Accounting is the language of business.
In the early 1870s, the (Belo)Russian economist, theorist, and practitioner of accounting Theodor Ezersky (1835-1915) (he usually signed himself as Феодоръ Венедиктовичъ Езерскiй) devised a calculating apparatus (named Счеты Езерскаго-Abacus Ezersky). In 1872 Ezersky applied for patents in several countries, as the Russian patent was granted in 1874 (привилегия на “машинку для умножения и деления“), and a US patent was granted in 1873 (see US patent No. 144523 for Improved Calculating Machine). Later the calculator of Ezersky was described in several books and received quite a few awards in exhibitions, e.g. during the Centennial International Exhibition of 1876, the first official World’s Fair to be held in the United States, in Philadelphia, Pennsylvania.
Made by wood and metal, the calculating apparatus of Esersky was a combination of an abacus and a multiplication and division machine (rotating tables). Along the long plank of the frame of the device are placed two rollers, on which the tables are screwed. By rotating the rollers, it was possible to obtain partial results of multiplication/division, which were then added up on the abacus. In the 1870s and 1880s Ezersky’s apparatus was produced for sale (although on a small scale), and in various modifications, but it could not achieve market success.

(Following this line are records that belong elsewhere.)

With HSE06 + one-dimensional multiphonon theory, we obtain for F on O's site next to interstitial H in monoclinic HfO2 (P21/c) (on the O site with 3 Hf neighbours at a mean 2.08 Å, net spin 1 μB at charge +1 and 0 μB at charge 0, in a metastable form at charge +1) (remark: one charge is never the lowest (negative U); one vibration describes it poorly; other routes probably dominate; depends on where the coupling is taken; such values missed their lab check badly, and real capture can be far faster) an electron capture cross-section σ$_n$ at 300 K via direct multiphonon emission, defect charge q = +1 before capture of 8.6e-16 cm², an electron capture cross-section σ$_n$ at 150 K via direct multiphonon emission, defect charge q = +1 before capture of 3.5e-16 cm², an electron capture cross-section σ$_n$ at 450 K via direct multiphonon emission, defect charge q = +1 before capture of 2.1e-15 cm², an electron trapping coefficient at 300 K via direct multiphonon emission, trap charge state +1 prior to capture of 8e-09 cm³/s and an E$_σ$ for electron capture near 300 K, initial charge state q = +1 of 0.05 eV.
Calculations on the vacancy–chlorine complex (v$_{C}$–Cl$_{C}$) in 4H-silicon carbide (#186) (on two quasi-cubic C lattice sites, total spin moment 0 μB in the +3 charge state and 1 μB in the +2 charge state, a metastable rather than ground state in the +3 charge state) with HSE06 + one-dimensional multiphonon theory (remark: the repulsion is overstated; such values missed their lab check badly, and real capture can be far faster) yield a hole trapping cross-section at 300 K, direct multiphonon mechanism, trap charge +2 before capture of 1.7e-20 cm², a hole trapping cross-section at 150 K, direct multiphonon mechanism, trap charge +2 before capture of 4.6e-22 cm², a hole trapping cross-section at 450 K, direct multiphonon mechanism, trap charge +2 before capture of 1e-19 cm², a direct multiphonon rate coefficient for hole capture at T = 300 K into the defect with initial charge q = +2 of 1.5e-13 cm³/s and a thermal activation energy of σ$_p$ near 300 K, hole capture by the defect in charge state +2 of 0.12 eV.
Calculations on an arsenic dopant on a nitrogen site in beta-silicon nitride (N site with 3 Si ligands, mean bond length 1.74 Å, net spin moment 1 μB when the charge is -1 and 0 μB when it is -2, metastable geometry at charge -2) with r2SCAN + one-dimensional multiphonon theory with HSE06 coupling (remark: one charge is never the lowest (negative U); such values missed their lab check badly, and real capture can be far faster) yield an electron capture cross-section σ$_n$ at 300 K via direct multiphonon emission, defect charge q = -1 before capture of 3e-20 cm².
With HISS + one-dimensional multiphonon theory with HSE06 coupling, we obtain for a carbon dopant on a silicon site in α-quartz silica (#154) (overall spin moment 1 μB when the defect charge is -1, 0 μB when it is -2) (remark: it has rearranged away from the named sites; one charge is never the lowest (negative U); the same atoms are lower as another defect; the repulsion is overstated; depends on where the coupling is taken; such values missed their lab check badly, and real capture can be far faster) an electron capture cross-section σ$_n$ at 300 K via direct multiphonon emission, defect charge q = -1 before capture of 3.1e-22 cm².
With DD-r2SCAN + one-dimensional multiphonon theory with HSE06 coupling, we obtain for Ga on N's site in wurtzite GaN (P63mc) (net spin 1 μB at charge +3 and 2 μB at charge +2, in a metastable form at charge +2) (remark: one charge is never the lowest (negative U); one vibration describes it poorly; from an extrapolated curve; other routes probably dominate; depends on where the coupling is taken; such values missed their lab check badly, and real capture can be far faster) an electron capture cross-section σ$_n$ at 300 K via direct multiphonon emission, defect charge q = +3 before capture of 6.2e-22 cm².
Calculations on a substitutional cobalt impurity in silicon (overall spin moment 2 μB when the defect charge is -1, 3 μB when it is -2) with HISS + one-dimensional multiphonon theory with HSE06 coupling (remark: such values missed their lab check badly, and real capture can be far faster) yield an electron capture cross-section σ$_n$ at 300 K via direct multiphonon emission, defect charge q = -1 before capture of 2.1e-19 cm².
First-principles data

SevenNet-0+D3(BJ) (machine-learned potential) gives Al2GaPAs2 [Cm, monoclinic] ((001) in-plane biaxial strain of -0.75%) a volume per atom of 21.7 A^3/atom.
DFT (PBE) predicts that WC-type NbN [P-6m2] has a stiffness matrix element C33 of 762.2 GPa and a stiffness matrix element C44 of 213.9 GPa.
Stillinger-Weber (force field) gives wurtzite cadmium(II) selenide [P6_3mc, hexagonal] (+1.5% strain applied along the [11-20] axis) an E_strained − E_unstrained of 1.548 meV/atom and an applied uniaxial stress (σ > 0 for tension) of 1.190 GPa.
DFT (PBE) gives ordered In0.5Al0.5P0.5Sb0.375As0.125 [R3m, rhombohedral] ((0001) in-plane biaxial strain of +0.5%) an a-axis length of 8.579 Å, a cell length c of 20.74 Å, a ρ of 4.263 g cm⁻³, an average nearest-neighbor distance of 2.496 Å, a minimum first-shell distance around Sb of 2.645 Å and a distance from Sb to its farthest first-shell neighbor of 2.828 Å.
SCAN gives GeAl2 [P-3m1, trigonal] (remark: doubtful) an average band velocity magnitude at EF of 14.26 10⁵ m/s.
r2SCAN+D3(BJ)-ATM+SOC gives AuCuTe2 [R-3m, rhombohedral] a density of electronic states g(E) within roughly 0.2 eV on either side of the Fermi level of 0.465 states/eV per atom and an average band velocity magnitude at EF of 8.364 10⁵ m/s.
PET-OMAD-S (machine-learned potential) gives Ga2BSbAs2 [P3m1, trigonal] a heat of formation of -0.05 eV/atom.
DFT (PBEsol) gives CeLi8O6 [R-3, rhombohedral] a theoretical minimum direct band gap of 2.582 eV.
PET-OMAD-S (machine-learned potential) gives 4H-carborundum a total-energy difference E − E_R3m of 1.06 meV/atom.
DFT (PBEsol) predicts that TaNb5N6 [P-6m2] has a heat of formation of -1.38 eV/atom.
RPBE gives Al3AsSb2 [I-4m2, tetragonal] an effective mass of electrons of 0.17 mₑ.
r2SCAN meta-GGA predicts that HfSe2 [P21/c] (-2% biaxial strain in the (100) plane) has a lowest zone-centre optic mode frequency (negative when imaginary) of 55.82 cm^-1.
PET-MAD-S 1.6 (machine-learned potential) predicts that Cu5Mo [P6_322, hexagonal] (remark: without LO-TO splitting) has a top zone-centre optical mode of 242 cm^-1.
MACE-MPA-0 (machine-learned potential) gives ordered Hf0.5Zr0.5GeSi [C2, monoclinic] a heat of formation of -0.48 eV/atom.
DFT (PBEsol) gives ordered Ga1.5Al0.5NP [Cmm2, orthorhombic] ((001) in-plane biaxial strain of +2.4%) a lowest zone-centre optic mode frequency (negative when imaginary) of 120.4 cm^-1.
DFT (PBEsol) gives ordered PbZr0.5Ti0.5O3 [I4/m, tetragonal] a heat of formation of -2.45 eV/atom.
DFT (PBEsol) gives scandium orthoaluminate [R3m, rhombohedral] (-2% strain applied along the [11-20] axis) a theoretical minimum direct band gap of 4.337 eV.
DFT (PBEsol) gives MnHgSSe [Cm, monoclinic] ((001) in-plane biaxial strain of +3%) an a-axis length of 7.200 Å, a cell parameter along the b axis of 4.254 Å, a cell length c of 6.560 Å, a ρ of 6.059 g cm⁻³, an average nearest-neighbor distance of 2.442 Å and a minimum first-shell distance around Mn of 2.348 Å.
r2SCAN meta-GGA gives RuVLi3O5 [P-1, triclinic] a maximum local spin moment of 1.640 μB.
DFT (PBE) gives ordered AlAs0.5Sb0.5 [P-4m2, tetragonal] a stiffness matrix element C13 of 41.36 GPa, a stiffness matrix element C33 of 88.04 GPa and a stiffness matrix element C44 of 42.08 GPa.
PET-MAD-S 1.6 (machine-learned potential) predicts that Mo2Zr2C3Si [P6_3mc, hexagonal] (-3% strain applied along the [0001] axis) has a volume per atom of 12.8 A^3/atom.
MACE-MPA-0 (machine-learned potential) predicts that AgLiO [P4/mmm, tetragonal] has a compression modulus of 78 GPa.
DFT (PBE) gives a sheet of PtTe2 (+0.75% uniaxial strain along a shortest lattice vector) an IP of 4.79 eV.
DFT (PBEsol) predicts that CoLiCs2F6 [R-3m, rhombohedral] ((0001) in-plane biaxial strain of +2%) has an a-axis length of 6.219 Å, a cell length c of 28.66 Å, a ρ of 4.626 g cm⁻³, an average nearest-neighbor distance of 2.179 Å, a minimum first-shell distance around Cs of 3.040 Å and a distance from Cs to its farthest first-shell neighbor of 3.130 Å.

Computed values

Fe2Pd3Au (space group P4/mmm), (110) surface, 3.9 Å film
functional: DFT-HSE06
remark: doubtful: it includes the strain energy of another functional's geometry
surface energy: 1.4 J m-2

hexagonal gallium selenide (GaSe) (space group #187), Mg dopant on a Ga site (site 1 of 2), 1/16 substitution
functional: vdW-DF
remark: doubtful
total spin moment ms of the cell: 0.000 Bohr magnetons
max. atomic spin moment ms: 0.000 Bohr magnetons

tetragonal zirconium monosulfide (ZrS) (space group #129), Ag dopant on a Zr site, 1/16 substitution
functional: DFT-HSE06
remark: doubtful: it includes the strain energy of another functional's geometry
energy of substitution: 2.2 eV

tetragonal Zn2SrGeSi (space group #107), neutral Sr monovacancy, 25-site supercell
functional: rev-vdW-DF2
N(E) within ~0.4 eV of EF: 0.230 states/eV per atom

Pd3AuP8 (space group R-3), neutral B interstitial, 24-atom cell, from the pure elements
functional: DFT-r2SCAN
formation enthalpy: 2.4 eV

Ga4Se3S (space group Cm)
functional: PET-OMat-S+D3(BJ) (machine-learned potential)
atomic volume: 24 Å³/atom

orthorhombic CdSr2O3 (space group #71), neutral interstitial F, 30-site supercell
functional: r2SCANh
computed widest gap in the density of states around EF: 1.927 eV
computed energy gap between occupied and unoccupied states: 1.400 eV
total spin moment ms of the cell: 1 Bohr magnetons
max. atomic spin moment ms: 0.651 Bohr magnetons

tetragonal TaTi2Ge2 (space group #127), (100) slab, thickness t = 13.5 Å
functional: DFT-PBEsol
N(E) within ~0.2 eV of EF: 0.786 states/eV per atom

hexagonal tungsten tetraboride (WB4) (space group #194), (10-10) slab, thickness t = 10.2 Å
functional: DFT-r2SCAN
⟨dNN⟩: 1.805 Å
film thickness t from the outermost nuclear positions: 8.355 Å
shortest nearest-neighbor distance: 1.647 Å

tetragonal AuRhMg2 (space group #123), (110) slab, thickness t = 6.9 Å
functional: DFT-PBEsol
N(E) within ~0.2 eV of EF: 0.437 states/eV per atom

MgScCo4B4 (space group P4/mmm), neutral B-on-Co antisite, 40-atom cell, from the pure elements
functional: PET-OMat-S (machine-learned potential)
formation enthalpy: 1.6 eV

rhombohedral hafnium disulfide (HfS2) (space group #166), ultrathin sheet, 3-layer-thick film
functional: r2SCAN+D3(BJ)
electron effective mass: 0.45 mₑ

triclinic Sn5InO3F3Br3 (space group #1), dopants on nearby sites
functional: PET-OMat-S (machine-learned potential)
pairwise interaction energy ΔE_int (positive = repulsive): -0.039 eV

NiCu3 (space group P4/mmm), Mn substituting for Cu (next to 8 Cu and 4 Ni), 1 in 24
functional: DFT-r2SCAN
energy of substitution: -0.4 eV

Cu2CdGeTe4 (space group I-42m), Mo substituting for Cd, 1 in 5
functional: vdW-DF2
remark: doubtful: the moment doesn't fit the electron count, so bands are partly filled on this k-mesh
total spin moment ms of the cell: 1.495 Bohr magnetons
max. atomic spin moment ms: 0.901 Bohr magnetons

monoclinic Zn2NiY3 (space group #10)
functional: DFT-r2SCAN
lattice parameter along the a axis: 4.968 Å
cell parameter along the b axis: 3.495 Å
lattice parameter c: 7.774 Å
density ρ: 5.923 g/cm3
⟨dNN⟩: 2.966 Å
Y–neighbour distance averaged over the 14 closest atoms: 3.229 Å

cubic FeMn2Ge (space group #216), (110) slab, thickness t = 10.0 Å
functional: DFT-PBEsol
remark: doubtful
computed band gap: 0.0 eV

Rh2AgAu3Zn6 (space group I4mm)
functional: DFT-r2SCAN
K0: 140 GPa

rhombohedral Bi2MgTe4 (space group #166), ultrathin sheet, 1-layer
functional: HISS
remark: doubtful
electron effective mass: 0.12 mₑ

tetragonal TaZrAlO6 (space group #102)
functional: DFT-r2SCAN
hole effective mass (harmonic mean over directions): 1.955 mₑ

trigonal Sn2Sc6O (space group #164)
functional: DFT (LDA)
N(E) within ~0.2 eV of EF: 1.223 states/eV per atom

orthorhombic Ba2CdAsBi (space group #36), (110) slab, thickness t = 9.1 Å
functional: DFT-r2SCAN
surface energy: 0.6 J m-2

PtTiNb2S8 (space group P3m1), neutral Nb vacancy (site 1 of 2), 36-atom cell
functional: PBEsol+DMFT
largest local d moment surviving at long times in the paramagnet: 0.168 Bohr magnetons
max. instantaneous d moment: 1.671 Bohr magnetons

La5Ag4 (space group C2/m)
functional: rMS-RPBEl
remark: doubtful: it includes the strain energy of another functional's geometry
formation enthalpy: -0.2 eV per atom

The object of the invention of Ezersky is to produce a machine or table by means of which intricate multiplications and divisions may be rapidly and without difficulty effected; and the invention consists of the combination of an endless band or strip of paper, which contains rows of figures in a peculiar arrangement on both faces, with two rollers upon which the said strip is wound, and with a stationary indicator.
The apparatus (see the US patent drawing) is formed on frame C with a series of rods, F F, upon which sliding buttons G G may be hung to facilitate the process of addition or subtraction that follows the multiplication or division.
The instrument can be used readily, for the multiplication of large figures, the table can be brought to practical use by merely turning the two shafts A and B by means of handles formed at their ends, and thereby bringing the requisite row of figures of the sheet D directly above or below the row of figures on the plate E. For division, the apparatus is equally effective, and also for the finding of logarithms.
Biography of Theodor Ezersky
Theodor Ezersky (Феодоръ Венедиктовичъ Езерскiй) was born on 17 February 1835 in the Zalesovichi estate, in the Rogachev district of the Mogilev province, at that time in Russian Empire, now in Belarus. His father was the local nobleman Venedict Frantsevich Ezersky (Венедикт Францевич Езерский), and his mother—Татьяна Григорьевна (Бонч-Осмоловская) Езерская. Theodor was the third child in the family and had five brothers and a sister.
Theodor studied at Chernihiv district school, and as a teenager was highly influenced by his uncle Grigory Frantsevich Ezersky, who served as the manager of the accounting and control department of the Military Ministry, and taught his nephew accounting.
In 1853, Theodor was hired as a scribe in the Mogilev Chamber of the Civil Court. In 1861 he was seconded to the Warsaw quartermaster of the first army to establish new bookkeeping in the troops. In 1862, he worked in Astrakhan to revise the provisions department, as a member of the commission of inquiry in the case of abuses in the Tsaritsynsky provisions warehouses. In 1864-1865, Ezersky was a member of the temporary commission for the preparation of regulations on material accounting. In 1867, he audited various departments of the military department in Tver and Vilna.
In 1868 Ezersky retired and went to Dresden, Germany, where he studied accounting for several years and collected a rich library on this topic in various European languages. In 1870, his application for an invention was published in Moskovskie Vedomosti: “Russian triple bookkeeping”, an original form of financial statements. Yezersky’s further activity was devoted to the popularization of his bookkeeping system.
In 1874, Ezersky founded accounting courses, initially in St. Petersburg, and since 1887 in Moscow and in several other cities of the Russian Empire. He was the owner of typography and books distributing network. He was the author of many books and journals.
Ezersky married twice: Firstly, to Александра Николаевна Езерская (княжна Гагарина) (1826-1905), and they have a son—Николай Федорович Езерский (1870-1936). After the death of Alexandra in 1905, Ezersky married Адель Карловна Сребрянская.
Theodor Ezersky died in Moscow on 22 April 1915.